**Required work**
Only some lines are wanted. Transcribe, exactly, the lines below from the line with "r2SCAN+DMFT at 600" up to and including the line with "electrons' deformation potential: 3.8 eV".

********************

Computed values

## ZrCoGe (space group Pnma)
r2SCAN+DMFT at 600 K with a fixed double counting, paramagnetic, from the conductivity under 0.5 eV results
plasma energy of the conductivity under 0.5 eV by DMFT: 3.16 eV

## HfTi2O6 (space group C2/m)
r²SCAN results
volume: 11.5 Å³/atom

## Ag2SiP2 (space group I-42d)
r²SCAN results
energy of formation: -0.11 eV/atom

## cinnabar-type mercuric selenide (space group P3221)
r²SCAN results
density: 8.34 g/cm³
energy above competing phases: -155 meV/atom
cohesive energy: 1.76 eV/atom
expt.: HgSe (F-43m): cohesive energy = 344 kJ/mol (heats of formation); HgSe (tiemannite, F-43m): density = 8.3 g/cm³

## BeIn2O4 (space group Pnma)
r²SCAN results
net moment: 0.00 μB/atom

## Au4InSb3 (space group P-6m2)
r2SCAN+rVV10 results
ratio of the second-greatest to the greatest of the three principal plasma energies: 1
share of sunlight that a flat surface absorbs: 25 %
transmittance of daylight through a film 10 nm thick: 21 %
plasmonic quality −ε1/ε2 at 633 nm: 0.74
reflectance at 633 nm: 72 %
contrast of the reflectance between polarisations at 633 nm: 5 points

## La4CoSn (space group C2/m)
GGA-PBEsol results
volume: 28.2 Å³/atom

## Hf8C5 (space group R-3m)
r2SCAN, Reuss's bound at 300 K results
Reuss bulk modulus at 300 K by r2SCAN: 172.7 GPa

## Mg3ZnS4 (space group P-43m)
HSE results
lattice thermal conductivity in its best direction at 300 K by the Boltzmann equation in HSE06: 17.82 W/(m K)

## PdCu5Al2 (space group P-4m2)
r2SCAN, for the best-conducting or the mean polarisation results
remark: above a zero of ε1 at 2.63 eV that is too damped to count
energy of the lowest plasmon for the best-conducting or the mean polarisation: 17.97 eV

## BiAsTeSe2 (space group R3m)
HSE06+D3 results
net moment: 0.00 μB/atom

## NiAs-type IrSb
r²SCAN results
bulk modulus: 178 GPa

## Na2HgI4 (space group I-42m)
r²SCAN results
electronic permittivity: 3.56

## RbMg4P3 (space group R-3m)
strained cells' levels (r2SCAN, without spin-orbit coupling) results
electrons' deformation potential: 3.8 eV

## Ca2AgGa7 (space group P-4m2), (111) surface plane
r²SCAN results
surface energy: 0.85 J/m2

## Zr8C3N4 (space group C2/m)
r²SCAN results
density: 6.82 g/cm³
energy above competing phases: 24 meV/atom
cohesive energy: 7.33 eV/atom
states at Fermi level: 0.18 per eV per atom

## Zn4Te3S (space group P-43m)
r²SCAN results
shear modulus: 27 GPa
Young's modulus: 70 GPa

## ScRu3Al2 (space group Cmmm)
r2SCAN, with independent particles results
film's extinction coefficient k at 193 nm: 2.12
film's refractive index n at 193 nm: 1.69

## VW3 (space group Immm), (010) surface plane
r²SCAN results
surface energy: 3.44 J/m2

## Cu4TiS4 (space group I-42m)
TASK results
calculated excess of the least direct gap over the band gap in TASK: 0.29 eV

## Mg2HgTe3 (space group Cc), (010) surface plane
r²SCAN results
surface energy: 0.26 J/m2

## Sc4PdZn3 (space group P4/mmm)
r²SCAN results
energy of formation: -0.54 eV/atom

## HfTi4N (space group C2/c)
GGA-PBEsol results
net moment: 0.00 μB/atom

## rocksalt lutetium monosulfide
r²SCAN results
bulk modulus: 111 GPa

## Cu2MgGeTe4 (space group I-42m)
r²SCAN results
density: 5.36 g/cm³
energy above competing phases: 27 meV/atom
cohesive energy: 3.14 eV/atom

## Ni4GaGe3 (space group Pmc21), (130) surface plane, no spin
r²SCAN results
surface energy: 1.15 J/m2

## A15 trimolybdenum silicide (space group Pm-3n)
r²SCAN results
volume: 14.6 Å³/atom
expt.: volume = 14.58 Å³/atom (diffraction)

## L12 TaRh3
r²SCAN results
density: 14.10 g/cm³
energy above competing phases: -104 meV/atom
cohesive energy: 6.72 eV/atom
states at Fermi level: 0.47 per eV per atom

## Nd2Pt2O7 (space group Fd-3m)
HSE results
energy of formation: -1.97 eV/atom

## ScTa4C5 (space group I4/m)
r2SCAN, intrinsic part, bands filled at 300 K results
spin Hall conductivity in r2SCAN with the spin along its own flow: 44 ħ/e S/cm
spin Hall conductivity in r2SCAN: -155 ħ/e S/cm

## Sc4C3 (space group I-43d)
r²SCAN results
electron-phonon coupling λ with 0.1 holes per atom in r2SCAN: 0.39
logarithmic mean energy of the phonons that couple with 0.1 holes per atom in r2SCAN: 27.4 meV
superconducting temperature by anisotropic theory with 0.1 holes per atom in r2SCAN: 0.8 K
superconducting temperature with 0.1 holes per atom in r2SCAN: 1.0 K

## In3GaO6 (space group Ia-3)
r2SCAN with the gap of HSE06, with independent particles results
film's extinction coefficient k at 365 nm: 0.02
film's refractive index n at 365 nm: 2.22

********************

**Task result**
r2SCAN+DMFT at 600 K with a fixed double counting, paramagnetic, from the conductivity under 0.5 eV results
plasma energy of the conductivity under 0.5 eV by DMFT: 3.16 eV

## HfTi2O6 (space group C2/m)
r²SCAN results
volume: 11.5 Å³/atom

## Ag2SiP2 (space group I-42d)
r²SCAN results
energy of formation: -0.11 eV/atom

## cinnabar-type mercuric selenide (space group P3221)
r²SCAN results
density: 8.34 g/cm³
energy above competing phases: -155 meV/atom
cohesive energy: 1.76 eV/atom
expt.: HgSe (F-43m): cohesive energy = 344 kJ/mol (heats of formation); HgSe (tiemannite, F-43m): density = 8.3 g/cm³

## BeIn2O4 (space group Pnma)
r²SCAN results
net moment: 0.00 μB/atom

## Au4InSb3 (space group P-6m2)
r2SCAN+rVV10 results
ratio of the second-greatest to the greatest of the three principal plasma energies: 1
share of sunlight that a flat surface absorbs: 25 %
transmittance of daylight through a film 10 nm thick: 21 %
plasmonic quality −ε1/ε2 at 633 nm: 0.74
reflectance at 633 nm: 72 %
contrast of the reflectance between polarisations at 633 nm: 5 points

## La4CoSn (space group C2/m)
GGA-PBEsol results
volume: 28.2 Å³/atom

## Hf8C5 (space group R-3m)
r2SCAN, Reuss's bound at 300 K results
Reuss bulk modulus at 300 K by r2SCAN: 172.7 GPa

## Mg3ZnS4 (space group P-43m)
HSE results
lattice thermal conductivity in its best direction at 300 K by the Boltzmann equation in HSE06: 17.82 W/(m K)

## PdCu5Al2 (space group P-4m2)
r2SCAN, for the best-conducting or the mean polarisation results
remark: above a zero of ε1 at 2.63 eV that is too damped to count
energy of the lowest plasmon for the best-conducting or the mean polarisation: 17.97 eV

## BiAsTeSe2 (space group R3m)
HSE06+D3 results
net moment: 0.00 μB/atom

## NiAs-type IrSb
r²SCAN results
bulk modulus: 178 GPa

## Na2HgI4 (space group I-42m)
r²SCAN results
electronic permittivity: 3.56

## RbMg4P3 (space group R-3m)
strained cells' levels (r2SCAN, without spin-orbit coupling) results
electrons' deformation potential: 3.8 eV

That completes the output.